A couple experiences demanded of me this post, though I fear I the question won’t be answered here due to complexity and variance.
First: lingering thoughts about my recent post about ForbesLife magazine, in which advertising functions as actual content. What is normally seen as interrupting noise seems to be a legitimate value add in that publication, which is why I identified it as kin to bridal and fashion mags. How far does that phenomenon extend?
Second: the first comment on a video I posted on the News First 5 (local NBC affiliate) Facebook page – “this is still news?” That, in response to a piece of video that was broadcast 36 hours earlier about a victim fighting off a pair of would-be home invaders about 48 hours earlier. If you follow the link, you’ll see my unnecessary, but polished defense.
So, what is news? In the first scenario, it’s advertising. In the second, it’s extremely perishable. There are nearly as many answers to the question as there are people to give it consideration.
Those answers, though, are decreasingly dependent upon or influenced by the one-time gatekeepers who produce and sell a traditional form of “news.”
I’ll spare us all the rote litany of tired criticisms (think “if it bleeds it leads”) that have been lobbed at mainstream media for decades. I’ll take a short cut straight to: you get to decide what’s news.
House fire or traffic accident in a part of town I’ve never visited? Not news. Big sale at a retail shop or new location of a restaurant I occasionally patronize? Definitely news.
((Off-topic, but worth noting here: Action News is all over the former, but won’t touch the latter. The former’s a consequence of broadcasting to an anonymous mass of people whose only definite common trait is that they share a defined geographical territory. The latter’s a consequence of a “church and state” separation of advertising and content creation to erect and defend an idealized notion of objectivity.))
Want to follow attention-getting, dramatic story lines this election season? Want to understand more truly the issues and candidates instead? Totally your call either way.
See? You get to decide.
You get to choose from an increasing array of sources through an increasing number of channels. You get to pick what to read and what not to read. You get to determine what to see and what not to see. Viable information consumption options range from spoon-fed to ultimate control.
So why a common body of “news?” Agenda setting remains an influencing factor. Every other outlet chasing down whatever one of them shows interest in means many of us will read or see the same things. The dispersal of the one Associated Press story across several hundred news sites also assures a common base of news. The incessant retweets of the moment’s celebrity death spread insanely fast as they jump across different social channels, at least in part due to the self-important rush to “beat” the wire.

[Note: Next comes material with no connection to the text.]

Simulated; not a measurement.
{"formula": "BaAl4S7", "space_group": "Pmn2_1", "property": "electric field gradients and quadrupole couplings", "method": {"name": "r²SCAN", "program": "dft", "known_error": "In our tests on 74 crystals, 83 quadrupole couplings of various elements lay typically 10% from the measured ones, and within 25% four times in five, though small ones can be far off."}, "notes": ["The gradients are for atoms at rest. Vzz is the tensor's principal value of largest size. A coupling is the size of eQVzz/h, for the isotope's tabulated quadrupole moment Q (Stone, IAEA, INDC(NDS)-0833, 2021). A site's number counts its element's sites in the structure's order.", "The remaining notes are on the crystal's structure and ground state.", "The gap in r²SCAN is typically 20 to 30% too narrow, by our tests."], "caution": "Some of these results are doubtful; see the notes after them.", "values": {"sites": {"Ba": {"Vzz_1e21_V_per_m2": 3.96, "asymmetry": 0.23, "isotope": "137Ba", "quadrupole_coupling_size_MHz": 22.6, "highest_NQR_line_MHz": 11.4}, "Al1": {"Vzz_1e21_V_per_m2": 1.58, "asymmetry": 0.48, "Vzz_axis": "towards a neighbouring S", "isotope": "27Al", "quadrupole_coupling_size_MHz": 5.6, "highest_NQR_line_MHz": 1.61}, "Al2": {"Vzz_1e21_V_per_m2": -2.52, "asymmetry": 0.48, "Vzz_axis": "at 26° to its shortest bond (to S)", "isotope": "27Al", "quadrupole_coupling_size_MHz": 8.93, "highest_NQR_line_MHz": 2.57}, "S1": {"Vzz_1e21_V_per_m2": -7.06, "asymmetry": 0.72, "isotope": "33S", "quadrupole_coupling_size_MHz": 11.8, "highest_NQR_line_MHz": 6.42}, "S2": {"Vzz_1e21_V_per_m2": -6.12, "asymmetry": 0.84, "isotope": "33S", "quadrupole_coupling_size_MHz": 10.3, "highest_NQR_line_MHz": 5.72}, "S3": {"Vzz_1e21_V_per_m2": -5.65, "asymmetry": 0.93, "isotope": "33S", "quadrupole_coupling_size_MHz": 9.48, "highest_NQR_line_MHz": 5.38}, "S4": {"Vzz_1e21_V_per_m2": -6.17, "asymmetry": 0.1, "isotope": "33S", "quadrupole_coupling_size_MHz": 10.4, "highest_NQR_line_MHz": 5.19}}}, "structure": {"cell": {"a": 14.909, "b": 6.253, "c": 5.925}, "sites": [["Ba", "2a", 0, 0.1561, 0], ["Al", "4b", 0.1194, 0.6708, 0.4007], ["Al", "4b", 0.2479, 0.1848, 0.4175], ["S", "2a", 0, 0.8556, 0.515], ["S", "4b", 0.1168, 0.3282, 0.5056], ["S", "4b", 0.1193, 0.694, 0.0231], ["S", "4b", 0.2511, 0.1672, 0.0284]], "relaxed_in": "r²SCAN", "starting_structure": "a measured one from the Crystallography Open Database"}, "ground_state": {"method": "r²SCAN", "program": "dft", "energy_above_hull_meV_per_atom": 0, "magnetic_order": "none"}, "notes_on_the_results": {"notes": ["By Löwdin's projections, Al1's p orbital along the axis of Vzz holds 0.51 electrons, and the two across it 0.55 each on average; Al2's p orbital along the axis of Vzz holds 0.58 electrons, and the two across it 0.51 each on average. These counts move charge from anions to cations, so they compare only between sites with like neighbours, and to about 0.03 electron. So small an imbalance says little about the gradient.", "Where the asymmetry is near 1, Vzz's sign and axis say little."]}, "run_times": {"this_property": ["r²SCAN single point with electric field gradients (24 atoms, 80 k-points): 7 s on 16 vCPUs (AMD EPYC).", "r²SCAN single point (24 atoms, 80 k-points): 16 s on 16 vCPUs (AMD EPYC).", "Together these used 6.1 vCPU-minutes."]}}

If the use of all sources, channels and stories was charted by consumer or consumer groups, the boolean overlap is what’s generally regarded as “news.”
To the degree I control my consumption, I define news as information previously unknown or perceived differently that possesses one or more of three characteristics:
- Important: big things that happen about which I should probably know – things beyond my control that affect me or people I love in a significant way
- Helpful: information upon which I can act or through which I become more prepared for what’s next – makes me “better” in some way for having learned it
- Remarkable: the kind of thing I’d pass along to a family member, friend, neighbor or co-worker – because it’s unexpected, hilarious, fascinating, outrageous or similar
But that’s just me. Have you a definition for “news?”